EvalReport API reference

EvalReport is the object returned by EvalSuite.run(). It exposes the run’s results both as flat attributes (the common readouts) and as derived methods (breakdowns, exports, comparisons). This page is the complete public API — if something isn’t on this page, treat it as internal and don’t rely on it.

report: EvalReport = suite.run(my_model_fn)
print(report.pass_rate)                  # float, 0.0–1.0
print(report.pass_rate_ci())             # (lo, hi) Wilson 95% CI
print(report.costs.by_model[0].cost_usd) # USD spent on the judge
for case in report.failed_cases:         # CaseResult objects
    print(case.input, case.score)

Quick reference

Attribute / method	Type	What it returns
`suite_name`	`str`	Suite name passed to `EvalSuite(name)`.
`model_id`	`str`	Identifier of the model under test (set automatically when known).
`total`	`int`	Total cases run.
`evaluated`	`int`	Cases that produced at least one evaluator result.

▶ [REQUIRED ACTION]
Using the EvalReport API reference, what are the answers to these questions?
1. Which call returns the EvalReport object?
2. What confidence interval does the comment beside `report.pass_rate_ci()` name?
3. What type is listed for `evaluated`, and which cases does it count?

▶ [EXTRACTED MATERIAL]
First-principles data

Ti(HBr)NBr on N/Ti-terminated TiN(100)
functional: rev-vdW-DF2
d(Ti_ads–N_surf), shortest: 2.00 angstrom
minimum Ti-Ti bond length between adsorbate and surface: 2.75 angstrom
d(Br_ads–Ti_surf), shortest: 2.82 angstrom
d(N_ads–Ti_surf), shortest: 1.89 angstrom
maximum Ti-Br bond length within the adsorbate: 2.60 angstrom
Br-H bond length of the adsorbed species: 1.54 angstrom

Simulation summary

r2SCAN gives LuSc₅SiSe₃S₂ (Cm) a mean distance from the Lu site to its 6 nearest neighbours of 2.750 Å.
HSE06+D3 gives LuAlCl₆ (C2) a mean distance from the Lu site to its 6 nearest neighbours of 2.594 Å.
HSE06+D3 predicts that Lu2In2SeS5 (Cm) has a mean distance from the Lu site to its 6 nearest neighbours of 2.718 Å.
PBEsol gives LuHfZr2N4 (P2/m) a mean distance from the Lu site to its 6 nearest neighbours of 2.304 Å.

==

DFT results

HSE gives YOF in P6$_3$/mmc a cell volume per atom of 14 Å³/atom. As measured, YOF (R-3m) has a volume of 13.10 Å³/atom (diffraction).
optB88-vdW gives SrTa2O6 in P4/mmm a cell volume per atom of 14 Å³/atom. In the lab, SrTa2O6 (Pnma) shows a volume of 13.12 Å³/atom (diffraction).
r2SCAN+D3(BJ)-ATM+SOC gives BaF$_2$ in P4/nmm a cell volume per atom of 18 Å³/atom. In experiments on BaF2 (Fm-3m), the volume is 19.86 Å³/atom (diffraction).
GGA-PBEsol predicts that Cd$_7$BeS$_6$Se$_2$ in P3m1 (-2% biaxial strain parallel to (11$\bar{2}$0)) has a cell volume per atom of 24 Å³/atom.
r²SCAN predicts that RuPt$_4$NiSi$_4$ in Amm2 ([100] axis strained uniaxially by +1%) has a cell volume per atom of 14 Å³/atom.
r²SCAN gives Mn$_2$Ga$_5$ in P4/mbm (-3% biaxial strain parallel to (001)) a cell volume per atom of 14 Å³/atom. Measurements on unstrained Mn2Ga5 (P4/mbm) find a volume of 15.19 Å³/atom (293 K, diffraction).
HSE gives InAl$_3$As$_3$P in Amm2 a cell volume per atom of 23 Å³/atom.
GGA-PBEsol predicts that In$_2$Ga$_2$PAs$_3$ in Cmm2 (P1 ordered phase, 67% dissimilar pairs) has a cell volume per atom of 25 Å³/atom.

==

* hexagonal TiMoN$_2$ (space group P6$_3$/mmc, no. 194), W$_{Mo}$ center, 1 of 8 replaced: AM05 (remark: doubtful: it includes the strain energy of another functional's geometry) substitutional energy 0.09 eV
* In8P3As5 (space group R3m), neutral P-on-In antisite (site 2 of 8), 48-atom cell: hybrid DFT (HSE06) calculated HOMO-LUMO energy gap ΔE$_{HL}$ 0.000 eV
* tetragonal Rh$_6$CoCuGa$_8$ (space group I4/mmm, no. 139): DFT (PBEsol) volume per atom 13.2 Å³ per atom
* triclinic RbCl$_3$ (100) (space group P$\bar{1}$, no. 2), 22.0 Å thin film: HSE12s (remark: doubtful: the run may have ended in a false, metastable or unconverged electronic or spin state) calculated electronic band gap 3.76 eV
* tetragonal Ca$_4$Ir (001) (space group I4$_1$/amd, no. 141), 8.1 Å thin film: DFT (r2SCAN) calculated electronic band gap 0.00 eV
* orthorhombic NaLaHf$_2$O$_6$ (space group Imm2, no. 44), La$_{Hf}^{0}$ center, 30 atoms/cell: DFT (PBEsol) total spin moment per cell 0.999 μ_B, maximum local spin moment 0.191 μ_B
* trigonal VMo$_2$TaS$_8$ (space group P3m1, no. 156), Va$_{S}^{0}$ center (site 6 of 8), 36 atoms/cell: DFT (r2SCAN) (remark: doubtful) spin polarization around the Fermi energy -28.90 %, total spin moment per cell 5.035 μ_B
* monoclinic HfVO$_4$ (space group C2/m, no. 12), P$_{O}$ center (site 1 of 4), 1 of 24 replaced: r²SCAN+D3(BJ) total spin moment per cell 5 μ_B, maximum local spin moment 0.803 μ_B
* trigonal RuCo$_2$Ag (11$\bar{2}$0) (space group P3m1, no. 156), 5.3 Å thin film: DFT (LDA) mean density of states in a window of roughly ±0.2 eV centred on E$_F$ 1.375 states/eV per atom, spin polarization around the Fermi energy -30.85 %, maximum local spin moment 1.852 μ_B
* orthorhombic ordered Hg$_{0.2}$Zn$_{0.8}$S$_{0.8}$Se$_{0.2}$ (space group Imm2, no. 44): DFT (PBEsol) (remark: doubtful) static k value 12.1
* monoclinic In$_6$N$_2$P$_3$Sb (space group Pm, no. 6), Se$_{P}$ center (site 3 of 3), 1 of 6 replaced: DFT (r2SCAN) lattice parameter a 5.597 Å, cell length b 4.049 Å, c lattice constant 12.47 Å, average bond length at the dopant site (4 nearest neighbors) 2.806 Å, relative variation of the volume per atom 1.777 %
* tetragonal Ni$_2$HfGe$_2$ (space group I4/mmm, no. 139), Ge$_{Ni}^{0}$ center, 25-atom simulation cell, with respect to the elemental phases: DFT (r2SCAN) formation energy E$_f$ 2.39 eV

▶ [SOLUTION]
1. `EvalSuite.run()`
2. Wilson 95% CI
3. `int`; cases that produced at least one evaluator result